Do not tolerate ‘tattling’. For the most part, children need to learn and practice working things out for themselves. Tattling is a lesser form of bullying. If you don’t want to deal with a bully later, nip the tattling in the bud. By the way, a child requesting help from an adult when another child is in true danger, is NOT tattling!

18 July 2014

Pick your battles. Most of the things you fuss at your kids about don’t matter. If it doesn’t affect their physical safety, or the ‘rights’ of another person, it probably doesn’t need to be a rule. When it comes to “rules”, less is more! If you can’t or won’t enforce it EVERY time, don’t make it a rule. Kids need to know exactly where the boundaries are, and where they have to learn to be responsible for themselves. Remember, you are working yourself out of a job.

16 July 2014

When you want to give your child a choice, let them choose between two items you selected. As in: “Would you like to wear the red shirt or the blue one?” NOT: “What would you like to wear today?” Too many choices are overwhelming. Either/or choices help train them to make responsible choices. If you do not narrow down the field, don’t be surprised if they choose ‘Eggs Benedict’ for breakfast, when you were hoping for cereal or toast. Once you offer a choice, you MUST honor it.

13 July 2014

I know many parents like to see their precious babies with long hair. I’m not ‘anti’ long hair, but I am ‘pro’ do-it-yourself. Their hair should not be longer than they can wash and comb on their own. It helps build self-respect, self-reliance and gives them a feeling of self-worth. If the child is able to wash, comb and perform basic care, it can be long and you can help them do ‘fancy’ for special occasions, but they should be able to perform their own basic hygiene by the time they are 4 years old.

11 July 2014

The best way to teach your child to be fiscally responsible is to give them an allowance that they not only earn, but which covers their ‘expenses’. As in: school lunch, sports fees, lessons, and activities, savings and tithe. As they grow it can include more items and more complex ideas. Dance lessons are paid at the start of each month, meaning that ¼th of it needs to be saved each week until the bill is due. Extra money needed or wanted can be earned by doing additional tasks. When your children want the new something-or-other, they can earn it by doing additional tasks like washing windows, ironing pillowcases, raking leaves, etc. The converse is also true: neglect your chores and your allowance suffers -- first items to be omitted are the most ‘discretionary’ -- like spending money. This is an opportune time to teach the value of ‘work’ and being a responsible citizen. Remember your primary goal as a parent is to work yourself out of a job.

07 July 2014

Five years old is not too young to have a job, a chore, or a responsibility (call it what you like).
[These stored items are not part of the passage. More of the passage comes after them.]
Relaxed structures: amorphous SiO2/HfO2 with an oxide layer of 75% Cs and 25% Dy

Each slab has the added oxide between SiO2 below and HfO2 above. Learned potentials melted, quenched and relaxed it. DFT then relaxed only its middle, for up to 12 steps.

A slab (Cs6Dy2Hf24O102Si24), relaxed in r2SCAN:
158
Lattice="10.5 0 0 0 10.5 0 0 0 30" pbc="T T F"
O 5.556 5.339 5.183
O 2.915 6.08 5.21
O 3.831 10.454 5.223
O 4.749 7.971 5.304
O 6.627 9.704 5.327
O 1.243 9.675 5.457
O 7.293 3.114 5.735
Si 4.431 6.442 5.689
O 9.223 9.119 5.725
O 1.045 4.351 5.844
O 0.517 7.113 5.842
Si 5.069 9.499 5.762
Si 2.395 0.167 6.021
O 1.891 1.73 6.076
O 9.864 2.401 6.147
Si 1.555 5.878 6.1
Si 6.113 4.17 6.182
Si 0.204 8.68 6.234
Si 7.862 9.688 6.403
Si 0.844 2.901 6.58
Si 8.362 2.306 6.713
O 4.822 3.277 6.654
O 8.015 0.734 6.892
O 4.457 6.346 7.303
O 5.171 9.845 7.361
O 6.718 4.893 7.52
O 2.683 10.059 7.508
O 7.599 8.615 7.618
O 1.917 5.953 7.681
O 0.293 8.938 7.841
Si 4.509 2.993 8.234
O 8.348 3.036 8.184
O 0.941 3.118 8.194
Si 4.021 10.445 8.343
O 3.85 1.557 8.432
Si 3.371 5.82 8.366
Si 7.117 3.914 8.764
O 3.652 4.265 8.783
O 5.893 2.902 9.058
Si 7.85 8.803 9.197
Si 0.008 9.794 9.2
O 0.471 0.855 9.265
O 8.911 10.006 9.392
Si 0.573 2.471 9.673
O 3.732 6.549 9.807
O 3.982 9.766 9.78
O 8.551 7.5 9.891
O 6.521 9.24 9.941
O 7.423 4.776 10.038
O 9.967 3.601 10.271
O 0.455 8.65 10.324
Si 5.21 9.511 10.805
O 1.498 2.316 11.043
Si 9.762 7.696 10.972
O 10.191 6.161 11.44
Si 4.291 6.617 11.383
Si 6.838 4.475 11.521
Si 9.755 4.54 11.63
O 4.923 8.152 11.629
O 5.323 0.37 11.668
O 5.606 5.532 11.682
O 6.421 2.913 11.757
O 7.767 0.537 12.24
O 9.241 8.707 12.161
O 10.301 0.772 12.299
O 8.25 4.705 12.322
Si 6.382 1.393 12.461
Si 0.742 2.107 12.54
O 3.232 6.389 12.505
O 0.057 3.628 12.73
Relaxed surfaces of RbCa6Nb16O32 (P2)

Miller indices refer to the conventional cell with roughly a = 24.8 Å, b = 5.9 Å, c = 5.1 Å, beta = 90.2°. A slab's termination, or an adsorbate's site, needn't be the most stable one. Unless it was free, the lattice is the bulk crystal's, which may come from another functional.

A (12-1) slab (30 Ca, 80 Nb, 160 O and 5 Rb atoms), relaxed in r2SCAN with the first 123 atoms held:
275
Lattice="11.7844 0 0 -4.5422 25.0464 0 0 0 29.9864" pbc="T T F"
O 6.915 17.779 12.171
O 1.047 17.863 12.191
O -1.935 15.328 12.429
O 3.968 15.347 12.412
O 6.908 15.328 12.404
O 1.043 15.365 12.428
O -3.513 23.749 12.436
O 2.356 23.813 12.41
O -0.548 23.821 12.483
O 5.339 23.751 12.46
O -3.51 21.229 12.702
O 2.355 21.165 12.689
O 5.339 21.231 12.721
Ca 2.389 0.433 12.788
Ca 5.677 6.383 12.758
O -0.55 21.173 12.761
Nb 1.007 9.38 13.023
Nb 6.951 9.373 13.042
Nb 9.891 9.37 13.014
Nb 3.97 9.367 13.064
Nb -0.45 16.591 13.109
Nb 2.522 16.612 13.141
Nb 8.358 16.604 13.142
Nb 5.433 16.606 13.162
Ca 5.679 0.496 13.382
O 9.972 4.744 13.45
O 4.076 4.803 13.409
Ca -2.15 19.593 13.411
O 7.036 4.746 13.468
O 1.171 4.81 13.481
O 4.074 2.154 13.687
O 7.039 2.226 13.734
O 9.971 2.224 13.71
O 5.442 10.645 13.742
O 1.17 2.162 13.76
O -0.44 10.614 13.783
O 2.502 10.628 13.755
O 8.412 10.648 13.751
O 2.475 8.118 13.985
O 5.459 8.198 14.016
O 8.399 8.201 14.003
Ca 1.131 19.654 13.994
O -0.421 8.121 14.06
Rb 3.952 13.117 14.323
Nb -3.533 22.666 14.265
Nb -0.573 22.669 14.288
Nb 2.387 22.665 14.269
Nb 5.33 22.665 14.262
Nb -0.329 3.572 14.414
Nb 2.631 3.574 14.438
Nb 5.552 3.576 14.44
Nb 8.494 3.575 14.434
O -0.475 18.115 14.642
Ca 9.749 6.587 14.708
O 2.486 18.044 14.703
O 5.424 18.039 14.691
O 8.403 18.129 14.723
O -0.46 15.612 14.944
O 2.479 15.593 14.936
O -2.073 24.079 14.942
O 5.421 15.594 14.961
O 8.399 15.631 14.96
O 0.911 24.017 14.992
O 3.843 24.014 14.968
O 6.808 24.086 15.015
O -2.074 21.431 15.221
O 3.846 21.495 15.234
Ca 9.745 0.699 15.32
Ca 1.248 6.648 15.29
O 6.806 21.438 15.293
O 0.91 21.497 15.253
Nb 5.462 9.635 15.546
Nb -0.458 9.633 15.596
Nb 2.522 9.638 15.574
Nb 8.363 9.645 15.555
Nb 6.906 16.857 15.641
Nb -1.907 16.877 15.674
Nb 1.004 16.871 15.694
Nb 3.929 16.87 15.674
Ca 1.25 0.761 15.915
O -0.353 5.068 15.941
Ca 5.205 19.858 15.943
O 2.608 5.011 16
O 5.543 5.009 15.982
O 8.527 5.075 16.013
O -0.354 2.42 16.219
O 5.543 2.489 16.242
O 8.526 2.427 16.292
O 2.61 2.492 16.266
O -1.927 10.894 16.287
O 1.014 10.91 16.274
O 3.983 10.913 16.283
O 6.916 10.88 16.315
O 9.831 8.383 16.517
O 1.031 8.464 16.548
O 3.971 8.467 16.535
Ca -3.297 19.919 16.526
O 6.935 8.386 16.592
Nb -2.041 22.931 16.801
Nb 0.901 22.93 16.794
Nb 3.823 22.932 16.797
Nb 6.782 22.934 16.82
Nb 7.027 3.837 16.946
Rb -0.477 13.383 16.855
Nb 1.124 3.842 16.972
Nb 4.066 3.841 16.966
Nb 9.986 3.84 16.97
Ca 5.32 6.852 17.24
O -1.942 18.31 17.235
O 0.995 18.304 17.223
O 6.881 18.381 17.174
O 3.974 18.394 17.255
O -1.95 15.859 17.468
O 0.993 15.859 17.493
O 3.97 15.896 17.492
O 6.895 15.878 17.477
O -3.518 24.282 17.524
O -0.585 24.28 17.5
O 5.283 24.344 17.474
O 2.379 24.352 17.547
O 5.282 21.696 17.753
O -3.519 21.762 17.785
O -0.583 21.76 17.767
O 2.432 8.82 6.739
O 5.409 9.449 7.017
Nb 3.923 8.578 7.949
Nb 1.009 8.67 8.038
Nb 9.895 8.715 8.094
Nb 6.943 8.885 8.054
O -0.382 10.036 8.527
O 8.386 10.064 8.572
O 5.554 7.56 8.843
O -0.466 7.542 8.994
O 8.461 7.5 9.01
O 2.508 7.589 9.008
Nb 2.44 22.23 9.307
Nb 5.325 22.221 9.318
Nb -3.523 22.276 9.314
Nb -0.52 22.288 9.308
Rb 1.233 12.652 9.603
O -0.524 17.313 9.749
O 8.428 17.151 9.756
O 5.483 17.45 9.84
O 2.473 17.469 9.789
Ca 6.902 5.975 9.879
O -0.387 14.838 9.946
O 5.425 14.987 9.94
O -2.02 23.535 9.937
O 0.974 23.601 9.913
O 3.901 23.673 9.946
O 2.482 15.037 10.005
Ca -2.037 18.825 9.951
O 6.782 23.575 9.952
O -2.016 21.048 10.079
O 0.916 21.004 10.093
O 6.833 20.988 10.116
O 8.36 14.779 10.205
O 3.89 20.902 10.179
Ca 10.209 6.068 10.349
Ca 6.901 0.313 10.48
Nb -0.403 9.131 10.518
Nb 2.546 9.079 10.488
Nb 5.467 9.062 10.539
Nb 8.404 9.078 10.522
Nb -1.833 15.884 10.495
Nb 6.839 16.075 10.487
Nb 3.933 16.253 10.532
Nb 1.033 16.261 10.567
Ca 10.209 0.293 10.914
O 8.512 4.545 10.908
Ca 2.302 19.299 10.923
O -0.331 4.473 11.074
O 2.622 4.452 11.06
O 5.641 4.564 11.067
O 8.511 1.884 11.187
O 4.015 10.334 11.193
O 1.102 10.39 11.163
O 6.898 10.352 11.189
O 9.868 10.4 11.181
Ca 5.627 19.273 11.182
O -0.333 1.985 11.336
O 2.624 2.003 11.323
O 5.637 1.9 11.359
O 6.93 7.801 11.449
O 4.02 7.824 11.516
O 1.032 7.94 11.453
O 9.904 7.942 11.485
Nb -2.024 22.425 11.73
Nb 0.892 22.421 11.745
Nb 3.865 22.407 11.767
Nb 6.82 22.403 11.767
Nb 1.15 3.303 11.885
Nb 4.077 3.305 11.867
Nb 7.066 3.314 11.919
Nb 9.997 3.308 11.91
Rb 8.308 12.807 12.1
O -1.977 17.768 12.096
O 3.974 17.819 12.1
Ca 2.38 6.308 12.155
Ca 5.346 0.931 17.806
O 2.36 21.727 17.828
Ca 8.615 6.953 17.851
Nb 1.008 9.935 18.124
Nb 9.881 9.983 18.15
Nb 3.908 9.913 18.164
Nb 6.969 9.921 18.185
Nb -0.471 17.114 18.176
Nb 2.476 17.131 18.175
Nb 5.43 17.146 18.179
Nb 8.363 17.115 18.185
Ca 8.621 1.007 18.494
O 1.118 5.264 18.519
O 6.993 5.319 18.473
O 9.966 5.273 18.524
O 4.09 5.326 18.557
O -0.438 11.187 18.635
O 6.994 2.7 18.747
O 5.43 11.033 18.717
O 8.33 11.201 18.663
O 4.095 2.698 18.824
O 1.113 2.766 18.785
O 9.969 2.77 18.794
O 2.509 11.042 18.792
Rb 6.622 13.496 18.773
Ca 0.69 20.211 18.754
O 5.362 8.546 18.896
O -0.455 8.746 18.921
O 8.404 8.782 18.978
Ca 4.049 20.2 19.021
O 2.5 8.55 19.075
Nb -0.601 23.232 19.328
Nb -3.536 23.262 19.311
Nb 2.362 23.213 19.372
Nb 5.308 23.189 19.36
Nb -0.374 4.109 19.472
Nb 2.591 4.1 19.471
Nb 5.561 4.101 19.489
Nb 8.474 4.111 19.499
Ca 0.764 7.158 19.696
O 2.452 18.634 19.83
O 0.832 24.66 19.843
O -0.493 18.545 19.896
O 8.369 18.483 19.907
O 5.429 18.569 19.915
O 3.851 24.483 19.944
O 6.77 24.543 19.919
O 5.396 16.022 20.029
O 2.476 16.072 20.031
O -2.063 24.7 20.025
Ca 4.117 7.24 20.143
O -0.444 16.032 20.056
O 0.84 22.054 20.129
O 8.341 16.026 20.185
O 3.841 22.019 20.161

If they are old enough to walk, they are old enough to pick up their own toys and participate in their “hygiene”. By the time they go to school, they should have more responsibility -- make their own bed, set the table for meals, take dishes to the counter or sink (however it works in your house), dust, sweep, etc. Chores that apply to ‘their own space’ are not ones they should be paid for in an allowance. Those should be part of teaching them to be responsible for themselves. A few chores should be reserved for contributing to being part of the family. Chores for an ‘allowance’ are additional.